Because of this I am always exposing myself to the “life updates” of not just friends and family but of people I have no reason to otherwise be exposed to; co-workers, parents of friends, that one kid that lived down the hall from me my sophomore year of college.

This is how it starts, how it becomes rampant. If someone asks to be my “friend” or to “follow me”, I accept it almost instinctively.

From there, things slowly begin to deteriorate. As you sit on your computer in your dimly lit living room on a Wednesday night, you begin to peruse through status updates and pictures; people cooking dinner with their significant other, or out drinking with friends, or playing in band, or in law school, or in exotic locations.

Everyone is doing something fun, rewarding, or unique…and you’re not. It’s a bit depressing. All of sudden these people that previously meant nothing to you are now people you aspire to be; travelers, scholars, party-goers, trendsetters.

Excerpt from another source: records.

First-principles data

Formula  System  Method  Remark  d_TS(Mo-F), breaking bond [Å]  Absolute value of the transition-state imaginary frequency, frozen slab [cm^-1]  Total net Bader charge of the adsorbed species in the TS geometry [e]  Zero-point energy contribution to the forward activation barrier [eV]
bond cleavage in Mo(NH)F3* yielding Mo(NH)F2* and F* on the Mo/N-terminated (001) facet of β-phase Mo2N  -  rev-vdW-DF2  -  3.45  49  -1.43  -0.02
the reaction MoF6* → MoF5* + F* on Mo(321) precovered with 10.8 H per nm²  1.11 nm² cell  rev-vdW-DF2  further bonds break past the saddle  2.55  47  -1.77  -0.01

Calculated properties

DFT (PBEsol) run on Al3B2P3N2 (R3m) finished: cell volume per atom = 13.1 A^3/atom
DFT (r2SCAN) run on ordered Sr0.5Ca0.5In2O4 (F-43m), cell parameters taken from SrCaSc4O8 finished: lowest zone-center optical phonon frequency (negative if imaginary) = 85.63 cm^-1, mean clamped-ion dielectric constant = 3.689, orientationally averaged refractive index in the long-wavelength limit = 1.921, linear birefringence (e-ray index minus o-ray index) = 0.000
rVV10 run on GeNH6F (R3m) (remark: without LO-TO splitting) finished: highest-frequency Γ mode without LO–TO splitting = 2902 cm^-1
DFT (PBEsol) run on zinc-blende CdSe (F-43m), -3% uniaxial strain along [110] finished: E_strained − E_unstrained = 3.598 meV per atom, tension-positive uniaxial stress = -1.360 GPa
DFT (r2SCAN) run on Au2TiAl (Fm-3m), cell parameters taken from Zr2TiAl finished: average DOS within approximately ±0.2 eV of the Fermi level = 0.579 states/eV per atom, average vF = 4.012 10⁵ m/s
SevenNet-0 (machine-learned potential) run on K2ZnO2 (I4/mmm) finished: Hill shear modulus = 12.28 GPa, Hill-averaged Young's modulus = 32.06 GPa, elastic constant C11 = 37.40 GPa, elastic constant C12 = 13.88 GPa, elastic constant C13 = 19.12 GPa, elastic constant C33 = 90.29 GPa
hybrid DFT (HSE06) run on paramontroseite vanadium dioxide, under biaxial strain of -1.2% in the (010) plane finished: magnetization M = 0.33 Bohr magnetons per atom
DFT (PBEsol) run on MgCd2Zn3Se6 (P3m1) finished: bulk modulus K = 56 GPa
DFT (r2SCAN) run on NbRhSn (F-43m) finished: lowest zone-center optical phonon frequency (negative if imaginary) = 187.3 cm^-1, lattice thermal conductivity (κxx + κyy + κzz)/3 at 300 K = 18.45 W/(m K), mean phonon thermal conductivity κph at 300 K, excluding phonon-isotope scattering = 18.99 W/(m K)
SevenNet-0 (machine-learned potential) run on BaRh3B2 (P6/mmm), under biaxial strain of -2% in the (0001) plane finished: cell volume per atom = 14.3 A^3/atom
DFT (PBEsol) run on Y2Pt3Cu (R-3m) finished: average DOS within approximately ±0.2 eV of the Fermi level = 0.517 states/eV per atom, Hill shear modulus = 74.78 GPa, Hill-averaged Young's modulus = 194.7 GPa, elastic constant C11 = 293.0 GPa, elastic constant C12 = 108.0 GPa, elastic constant C13 = 96.77 GPa
hybrid DFT (HSE06) run on KCaI2Br (P1), +3% biaxial (001) strain at constant perpendicular cell length finished: calculated minimum direct energy gap = 4.909 eV
DFT (r2SCAN) run on HfV2PtS8 (C2/m) finished: calculated energy gap = 0.00 eV
DFT (PBEsol) run on B2PSb (R3m), +0.5% uniaxial strain along [0001] finished: lowest zone-center optical phonon frequency (negative if imaginary) = 81.27 cm^-1, lattice thermal conductivity (κxx + κyy + κzz)/3 at 300 K = 112.1 W/(m K), lattice thermal conductivity perpendicular to the c axis at 300 K = 145.3 W/(m K), mean phonon thermal conductivity κph at 300 K, excluding phonon-isotope scattering = 133.3 W/(m K)
MS2 run on AuAgCuZn (F-43m) finished: cell volume per atom = 14.6 A^3/atom
SevenNet-l3i5 (machine-learned potential) run on TaFe3Ni2 (Fmm2) (remark: doubtful: it relaxed to a cell whose proportions differ from the given one's by over 8%; without LO-TO splitting) finished: highest-frequency Γ mode without LO–TO splitting = 395 cm^-1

Simulation summary

PtSnS (P213), nitrogen substitutional on sulfur (NS), 1 of 8 replaced
functional: DFT-PBE
theoretical widest band gap in the vicinity of the Fermi level: 0.524 eV
theoretical highest occupied to lowest unoccupied eigenvalue gap: 0.000 eV

CoNi2Si6 (1 0 0) surface (I4/mmm), slab thickness = 5.7 Å
functional: DFT-PBE
average DOS within approximately ±0.2 eV of the Fermi level: 0.522 states/eV per atom

Al4P2AsSb (R3m), selenium substitutional on antimony (SeSb), 1 of 4 replaced
functional: DFT-r2SCAN
remark: doubtful
net magnetic moment of the simulation cell (spin only): 0.210 μ_B
maximum site-projected spin moment: 0.015 μ_B

Ta2WPtGe4 (Pm)
functional: PET-OMat-S (machine-learned potential)
atomic volume: 16.5 Å³ per atom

Q: What does SevenNet-0 (machine-learned potential) give for CdHgZnS$_{3}$ (space group P3m1)?
A: The lowest optical phonon at the zone centre (negative if imaginary) is 31.24 cm⁻¹.

Q: What does DFT-r2SCAN give for titanium orthosilicate (TiSiO$_{4}$) (space group C2) (remark: doubtful)?
A: The mean electron effective mass is 6.44 electron masses.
formula & space group & functional & heat of formation [eV/atom] & experiment \\
\hline
CrO2 & I4/m & r2SCAN+U & -1.99 & CrO2 (P42/mnm): formation enthalpy = -582 kJ/mol (298 K) \\
KBePO4 & Pna2_1 & DFT-r2SCAN & -2.70 & - \\
UPdAs2 & P4/nmm & DFT-r2SCAN & -0.81 & - \\
PtTeI8 & C2 & optB86b-vdW & -0.04 & - \\
KBBr4 & Ama2 & DFT-PBE & -0.95 & - \\
RbTlO2 & R-3m & DFT-r2SCAN & -1.12 & - \\
ordered Mg0.5Cd0.5Ni2 & F-43m & DFT-PBEsol & -0.12 & - \\
Cd3ZnTe2Se2 & C2 & DFT-r2SCAN & -0.67 & - \\
Ni2ZnAl & P-3m1 & DFT-r2SCAN & -0.46 & - \\
CsYMgF6 & F-43m & DFT-HSE06 & -3.73 & - \\
La2CI2 & P-3m1 & DFT-PBE & -0.86 & - \\
LiBiCr2O6 & Imm2 & DFT-r2SCAN & -1.89 & - \\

r2SCAN+rVV10 and r2SCAN predicts that KAsSe2 (space group Cc) (remark: signs depend on the cell's orientation) has a piezoelectric matrix element d31 (strain-charge form) of -2.2 pC/N, a piezoelectric matrix element d32 (strain-charge form) of 8.2 pC/N, a piezoelectric matrix element d33 (strain-charge form) of 4.0 pC/N and a piezoelectric matrix element d35 (strain-charge form) of -12.1 pC/N.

cubic Na2O (space group Pn-3m) by DFT-PBEsol -> atomic volume 21 Å³ per atom [measured: Na2O (Fm-3m): volume = 14.25 Å³/atom (diffraction)]
tetragonal ordered ZnS0.5Se0.5 (space group P-4m2) by Stillinger-Weber (force field) -> atomic volume 21 Å³ per atom
tetragonal NiCoSi2Ge2 (space group P4mm), superlattice with 1/1 periodicity by PET-OMat-S (machine-learned potential) -> atomic volume 14 Å³ per atom
Ta2W2Se7S (space group Pm), 2 + 2 superlattice by PBE+D3(BJ) -> atomic volume 20 Å³ per atom
orthorhombic PbBaAsI (space group Pmm2) by DFT-PBE -> atomic volume 51 Å³ per atom
trigonal LaGdO3 (space group P3m1) by SevenNet-l3i5 (machine-learned potential) -> atomic volume 16 Å³ per atom
CsSnClIBr (space group P4/mmm), 2 + 2 superlattice by PET-OMat-S (machine-learned potential) -> atomic volume 42 Å³ per atom
tetragonal Si3CSn2 (space group I-4m2) by DFT-PBEsol -> atomic volume 20 Å³ per atom
orthorhombic ordered Cd0.5Zn0.5S0.75Te0.25 (space group Pmm2) by PET-MAD-S 1.6+D3(BJ) (machine-learned potential) -> atomic volume 24 Å³ per atom
rhombohedral ordered Cd0.5Hg0.5S0.5Se0.5 (space group R3m) by PET-MAD-S 1.6 (machine-learned potential) -> atomic volume 28 Å³ per atom
CoNiSi4 (space group P4/nmm), 2 + 2 superlattice by DFT-r2SCAN -> atomic volume 13 Å³ per atom
trigonal ordered HgSe0.5Te0.25S0.25 (space group P3m1), superlattice with 2/2 periodicity by DFT-PBE -> atomic volume 31 Å³ per atom
hexagonal NbTa2C3 (space group P-62m) by PET-OMat-S (machine-learned potential) -> atomic volume 12 Å³ per atom
TaNbP2 (space group Imm2) by PET-OMat-S (machine-learned potential) -> atomic volume 16 Å³ per atom
monoclinic SnNiCuAg (space group Pm), superlattice with 4/4 periodicity by MACE-MPA-0 (machine-learned potential) -> atomic volume 16 Å³ per atom
tetragonal Pt3Co3Mo2 (space group P-4m2) by EAM (force field) -> atomic volume 14 Å³ per atom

DFT results

Formula & Symmetry & Case & Method & Remark & Result & expt. \\
\hline
BaSiF6 & Fm-3m & - & DFT-LDA & without LO-TO splitting & maximum zone-center phonon frequency (no LO-TO splitting) 715 cm^-1 & - \\
Zn2Ge2P3As & C2, no. 5 & - & N12-SX & - & calculated min. direct gap 2.175 eV & - \\
CaMgAgY & F-43m & +3.6% uniaxial strain along [110] & PET-OMat-S (machine-learned potential) & - & V/N 26.8 Å³ per atom & - \\
Ag2CdSiSe4 & I-42m, no. 121 & - & DFT-LDA & - & softest optical mode frequency at q = 0 (negative if unstable) 11.86 cm^-1 & - \\
Sb3AlN3P & P3m1, no. 156 & lattice parameters set to In3AlN3P values & vdW-DF-cx & - & DOS near EF (about ±0.2 eV) 0.346 states/eV per atom & - \\
delafossite LaCuO2 & R-3m & - & r2SCAN meta-GGA & without LO-TO splitting & maximum zone-center phonon frequency (no LO-TO splitting) 650 cm^-1 & highest zone-centre phonon 652 cm⁻¹ (3-layer polytype, powder, Raman) \\
ZnHfO3 & R3c & on the lattice of ZnGeO3 & HSE06 hybrid DFT & - & calculated min. direct gap 6.106 eV & - \\
HgZnTe2 & I-42d, no. 122 & - & DFT-LDA & doubtful: it includes the strain energy of another functional's geometry & formation energy -0.26 eV atom⁻¹ & - \\
Ti2SSe2Te & P3m1 & - & r2SCAN+rVV10 & - & DOS near EF (about ±0.2 eV) 0.325 states/eV per atom & - \\
Lu2WMo & P4mm & on the lattice of Sc2WMo & HSE06 hybrid DFT & - & calculated Eg 0.00 eV & - \\
strontium hexafluorogermanate & Fm-3m, no. 225 & - & r2SCAN meta-GGA & without LO-TO splitting & maximum zone-center phonon frequency (no LO-TO splitting) 661 cm^-1 & - \\
InAg2Sb & Pmmm, no. 47 & - & HSE06 hybrid DFT & doubtful & ⟨vF⟩ 9.729 10⁵ m/s & - \\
Task: estimate the r²SCAN+rVV10 result for CdP₂H₆I₂ (C2/m).
Answer: total magnetic moment per atom 0.00 Bohr magnetons per atom

Task: estimate the r²SCAN+rVV10 result for Sr3SnSe4 (I4132).
Answer: total magnetic moment per atom 0.00 Bohr magnetons per atom

Q: What does DFT (r2SCAN) give for pyrochlore Cd₂Sb₂O₇?
A: The total magnetic moment per atom is 0.00 Bohr magnetons per atom.

Task: estimate the DFT (r2SCAN) result for Ca₂₆AuS₂₇ (I4/mmm) (remark: the magnetic order is undecided).
Answer: total magnetic moment per atom 0.02 Bohr magnetons per atom

Task: estimate the DFT (r2SCAN) result for YbGaSiH (P3m1).
Answer: total magnetic moment per atom 0.00 Bohr magnetons per atom

Task: estimate the r²SCAN+rVV10 result for Yb3Cu2Te4 (F-43m).
Answer: total magnetic moment per atom 0.00 Bohr magnetons per atom

Q: What does rev-vdW-DF2 give for ScSBr (Pmmn)?
A: The total magnetic moment per atom is 0.00 Bohr magnetons per atom.

Q: What does DFT (r2SCAN) give for Li₂CaSiO₄ (I4̄2m)?
A: The total magnetic moment per atom is 0.00 Bohr magnetons per atom.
DFT results

We ran harmonic transition-state theory on r²SCAN+rVV10//rev-vdW-DF2 on the reaction MoO2(acac)2* + O* → MoO2(acac)* + CH3C(O)2CHC(CH3)O* on Mo(110) (acac: acetylacetonate) (remark: the same calculation in rev-vdW-DF2 missed its lab check on barriers; the saddle has no imaginary mode on a rigid slab) and found that its log10 of the site-normalized forward rate constant in s⁻¹ at unit coverages, 200 °C is -5.8, its log10 of the site-normalized forward rate constant in s⁻¹ at unit coverages, 300 °C is -2.6, its log10 of the site-normalized forward rate constant in s⁻¹ at unit coverages, 400 °C is -0.4 and its log10(k_rev/s⁻¹) at 300 °C, per site at unit coverages is -4.2.
We ran transition-state theory on r²SCAN+rVV10 on the reaction GaCl3(g) + H* → GaCl2* + HCl(g) (exchange with a surface group; the two bonds swap partners) at a surface Si atom on H/Si(110) (in-plane supercell area 1.25 nm²) (remark: not checked against measurements; a higher saddle may lie on the way; other bonds change too) and found that its log10 r (r in s⁻¹ per free site), from the gas phase at 1 Torr and 400 °C is -4.6, its log10 r (r in s⁻¹ per free site), from the gas phase at 1 Torr and 600 °C is -3.0, its log10 r (r in s⁻¹ per free site), from the gas phase at 1 Torr and 800 °C is -1.9, its log10 r (r in s⁻¹ per free site), from the gas phase at 1 Torr and 1000 °C is -1.2, its log₁₀ of the first-order rate constant for reaction from the adsorbed state, in s⁻¹, at 400 °C is 2.6 and its log₁₀ of the first-order rate constant for reaction from the adsorbed state, in s⁻¹, at 600 °C is 5.0.
When the neutral complex [OsO4] in water (tetrahedral, S = 0) is calculated with B3LYP-D4/C-PCM with no outer waters, the Os–O_oxo distance is 1.704 Å.
We ran r2SCAN meta-GGA on wurtzite Al0.75Sc0.25N doped with Zr (6.25% of cation sites), charge-compensated by cation vacancies (2.08% of cation sites) (zero external stress, random alloy modelled by one Al32Sc12Zr3N48 SQS) and found that its piezoelectrically stiffened longitudinal sound velocity along the c axis is 8.77 km/s.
Calculated properties

Crystal & Symmetry & Theory & Result & observed \\
\hline
NiAs-type nickel monotelluride & P6₃/mmc, hexagonal & PBEsol & formation energy -0.22 eV/atom & formation enthalpy -35.6 kJ/mol (hexagonal, 298 K) \\
MgCo₄P₂ & P4₂/mnm, tetragonal & r2SCAN & net magnetic moment μ 0.00 μB per atom & - \\
YbLuMg2 & Fm-3m & r2SCAN & net magnetic moment μ 0.00 μB per atom & - \\
K₂RuTaO₆ & P6₃/mmc, hexagonal & r2SCAN & magnetisation μ_0M 0.00 T; ferromagnetic stabilization energy relative to the lowest competing magnetic order -161 meV per magnetic atom & - \\
CaLu₄ON₄ & I4/mmm, tetragonal & r2SCAN & density 10.06 g/cm³; energy relative to the most stable decomposition products 30 meV/atom; cohesive energy (E_coh) 6.41 eV/atom & - \\
Ti₂HgC & P6₃/mmc, hexagonal & r2SCAN & calculated energy gap 0.00 eV & - \\
cristobalite-type BPO4 & I-4 & AFQMC on cohesion (with the RPA's size correction) & cohesive energy from auxiliary-field quantum Monte Carlo 5.92 eV/atom; correlation fraction of the cohesive energy (E_coh^corr/E_coh) 33 % & - \\
AlOF & Pnma & HSE06 & calculated energy gap 7.28 eV & - \\
TlCuO2 & Cmcm & r²SCAN+rVV10 & shear modulus G 13 GPa; Young modulus 35 GPa & - \\
Cs4MnS5 & P-1 & r2SCAN & maximum local moment m_max 4.10 Bohr magnetons; magnetisation μ_0M 0.00 T; ferromagnetic stabilization energy relative to the lowest competing magnetic order -141 meV per magnetic atom & - \\
LuYCl6 & P21/c & r²SCAN+rVV10 & net magnetic moment μ 0.00 μB per atom & - \\
barium fluosilicate (BaSiF₆) & R3̄m, rhombohedral & r2SCAN & r2SCAN electronic dielectric constant 2.16 & - \\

You feel like these people are moving past you and getting more out of life. It’s a bit frustrating. Pretty soon you feel this need bubble up inside you to do these things too (hell, everyone else is doing something). Before you know, you’re now longer living your life, you’re living the life you think everyone else is living.

The Cure

Now, the simple answer here is to just stopping paying attention to these updates. However, as anyone on social media knows, that is not easy nor is it practical. These updates, in the right context and moderation, are a great opportunity to keep up with important people in your life and share your own experiences.

The real cure is a healthy dose of perspective and self-awareness.

Facebook is meant to show the best things a person does. Of course, everyone looks interesting. There’s absolutely no context. You have no idea of what is truly going on in a person’s world; the struggles, anxieties and overall normalities of their life.

Having perspective and self-awareness enables you to remember what social media is often used as: a tool to glorify your life.

So the next time you see someone’s post, be happy for them. At the same time, though, take it with a grain of salt. Be aware of the nature of social media and what it is meant for. Most of all, do what makes you happy, not what it looks like makes other people happy.